Correlated Orienteering Problem and it Application to Persistent Monitoring Tasks
This addresses the challenge of efficient monitoring in robotics or environmental sensing, but it is incremental as it extends the Orienteering Problem with correlations.
The authors tackled the problem of planning informative tours for persistent monitoring of spatiotemporal fields with spatial correlations by proposing the Correlated Orienteering Problem (COP), specifically QCOP with a quadratic utility function, and developed an anytime algorithm using mixed integer quadratic programming that can plan near-optimal tours for up to 150 nodes, validated through simulations and applied to tasks like temperature estimation in Massachusetts.

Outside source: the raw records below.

Task: estimate the PET-OMat-S (machine-learned potential) result for chalcopyrite ZnSiP2 (I-42d) (+0.8% uniaxial strain along [100]).
Answer: volume 19.4 Å3/atom

Task: estimate the LDA result for InGa3PSb2As (Pmm2) (-3% uniaxial strain along [001], other dimensions held).
Answer: energy relative to the unstrained structure 6.875 meV atom⁻¹ and axial stress under uniaxial loading (tensile positive) -2.855 GPa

Simulation summary

BiRuIrTeSeS (P21) | HSE06 | theoretical band gap: 0.80 eV
LiVS2 (C2/m) | HSE06 | theoretical band gap: 1.75 eV
TiSn2O4 (P42/mbc) | r²SCAN+U | theoretical band gap: 1.37 eV [lab value: band gap 1.5 eV (powder, surface photovoltage spectroscopy)]
NaAlTe3 (Pnma) | HSE06 | theoretical band gap: 1.56 eV
Sc4Ga4Ti7GeNb4Sb4O48 (Cm) | HSE06 | theoretical band gap: 3.96 eV
InSnTaO6 (P321) | DD-r²SCANH with spin-orbit coupling | theoretical band gap: 5.34 eV
CdZnGa3As3S2 (Cm) | HSE06 | theoretical band gap: 1.49 eV
Be2ZnAs2 (P-4m2) | HSE06 | theoretical band gap: 0.00 eV
Ca4MgIr (F-43m) | r2SCAN | theoretical band gap: 0.00 eV
ZnGaAs3 (Pnn2) | HSE06 | theoretical band gap: 1.50 eV
AlAsO3 (R-3) | HSE06 | theoretical band gap: 5.24 eV
AgZn2AlSe4 (I-42m) | HSE06 | theoretical band gap: 2.21 eV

Computed values

CaP$_6$ [Pm$\bar{3}$m] by r²SCAN => E$_f$ 0.7 eV atom⁻¹
Hf$_2$Zr$_2$C$_3$N [R$\bar{3}$m] by PET-OMat-S (machine-learned potential) => mean atomic volume 13 Å3/atom
InI [Cmcm] by PET-OMAD-S (machine-learned potential) => E$_f$ -0.6 eV atom⁻¹; vs expt.: formation enthalpy = -27.8 kcal/mol (298 K)
Mg2AsI [R3m], +3% uniaxial strain along [11-20] by GGA-PBEsol => lowest optical phonon frequency at Γ (imaginary shown as negative) 36.56 1/cm
Pb2ZrSnO6 [P4mm], -1% biaxial strain in the (110) plane by GGA-PBEsol => hole effective mass m$_h$* harmonically averaged over directions 1.006 m_0, energy relative to the unstrained structure 2.562 meV/atom, avg. in-plane stress (+ = tension) -2.689 GPa
2H-WSe2 [P63/mmc], -4.5% uniaxial strain along [0001] by PET-OMat-S+D3(BJ) (machine-learned potential) => energy relative to the unstrained structure 9.697 meV/atom, σ$_{uniaxial}$ (tensile > 0) -3.897 GPa
ordered ScRuGe$_{0.5}$Si$_{0.5}$ [Pmn2$_1$], same cell size and shape as Y$_2$Ru$_2$GeSi by GGA-PBE => mean distance to the closest neighbouring atom 2.623 Å, mean distance between the scandium site and the 16 closest atoms 3.223 Å
InAl3As4 [P2/m], at 7.5 GPa by r²SCAN => density of states within about 0.2 eV of the Fermi energy 0.197 states/eV per atom
Fe$_2$Co$_3$Pt$_3$ [P$\bar{4}$m2] by GGA-PBEsol => density of states within about 0.2 eV of the Fermi energy 0.833 states/eV per atom, spin polarization around the Fermi energy -44.80 %, max. atomic spin moment m$_s$ 2.907 μB
HfZr2TiN4 [Cm] by SevenNet-l3i5 (machine-learned potential) => E$_f$ -1.7 eV atom⁻¹
CuInO$_2$ (copper indium oxide) [P4mm] by LAK => density of states within about 0.2 eV of the Fermi energy 0.357 states/eV per atom, average Fermi velocity 5.005 10⁵ m/s
Sb2TiScO6 [Pmm2] by GGA-PBEsol => density of states within about 0.2 eV of the Fermi energy 0.266 states/eV per atom, spin polarization around the Fermi energy 54.53 %, max. atomic spin moment m$_s$ 0.366 μB
AlB$_3$N$_4$ [Pm], [100]–[010] shear strain: +3.6% by PET-MAD-S 1.6 (machine-learned potential) => energy relative to the unstrained structure 7.111 meV/atom, shearing stress 8.215 GPa
rutile SnO2 [P42/mnm] by PET-MAD-S 1.6 (machine-learned potential) (remark: without LO-TO splitting) => top zone-centre optical mode 760 1/cm; vs expt.: highest zone-centre phonon = 773 cm⁻¹ (rutile (cassiterite), Raman)
ordered PtGe$_{0.125}$Si$_{0.875}$ [Pm], (010) in-plane biaxial strain of -2.25% by GGA-PBEsol => density of states within about 0.4 eV of the Fermi energy 0.236 states/eV per atom, energy relative to the unstrained structure 10.51 meV/atom, avg. in-plane stress (+ = tension) -5.007 GPa
InAlO$_3$ [P6$_3$/mmc] by LDA => theoretical band gap E$_g$ 2.3 eV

BiPO₄ (Cmcm), at 12 GPa by PBEsol → unit-cell parameter a 6.779 Å, b lattice parameter 6.147 Å, cell length c 6.931 Å, mass density 6.991 g/cc, avg. NN distance rNN 1.663 Å, distance from phosphorus to the closest atom in its first coordination shell 1.536 Å; vs experiment: BiPO4 (P21/m) at ambient pressure: density 6.323 g/cm³
WMoSe4, sheet by r2SCAN → IP 5.22 eV
ordered Cd₀.₇₅Zn₀.₂₅Te₀.₅Se₀.₅ (Cmm2), -0.5% biaxial strain in the (010) plane by PBE → maximum distance from Se to its first-shell neighbors 2.718 Å, strain perpendicular to the (010) plane 0.441 %
Co₄GaAlO₇ (P6₃/mmc) by PBE+U → highest spin moment of any atom 2.670 μB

We propose a novel non-linear extension to the Orienteering Problem (OP), called the Correlated Orienteering Problem (COP). We use COP to model the planning of informative tours for the persistent monitoring of a spatiotemporal field with time-invariant spatial correlations, in which the tours are constrained to have limited length. Our focus in this paper is QCOP a quadratic COP formulation that only looks at correlations between neighboring nodes in a node network. The main feature of QCOP is a quadratic utility function capturing the said spatial correlation. QCOP may be solved using mixed integer quadratic programming (MIQP), with the resulting anytime algorithm capable of planning multiple disjoint tours that maximize the quadratic utility. In particular, our algorithm can quickly plan a near-optimal tour over a network with up to $150$ nodes. Besides performing extensive simulation studies to verify the algorithm's correctness and characterize its performance, we also successfully applied it to two realistic persistent monitoring tasks: (i) estimation over a synthetic spatiotemporal field, and (ii) estimating the temperature distribution in the state of Massachusetts.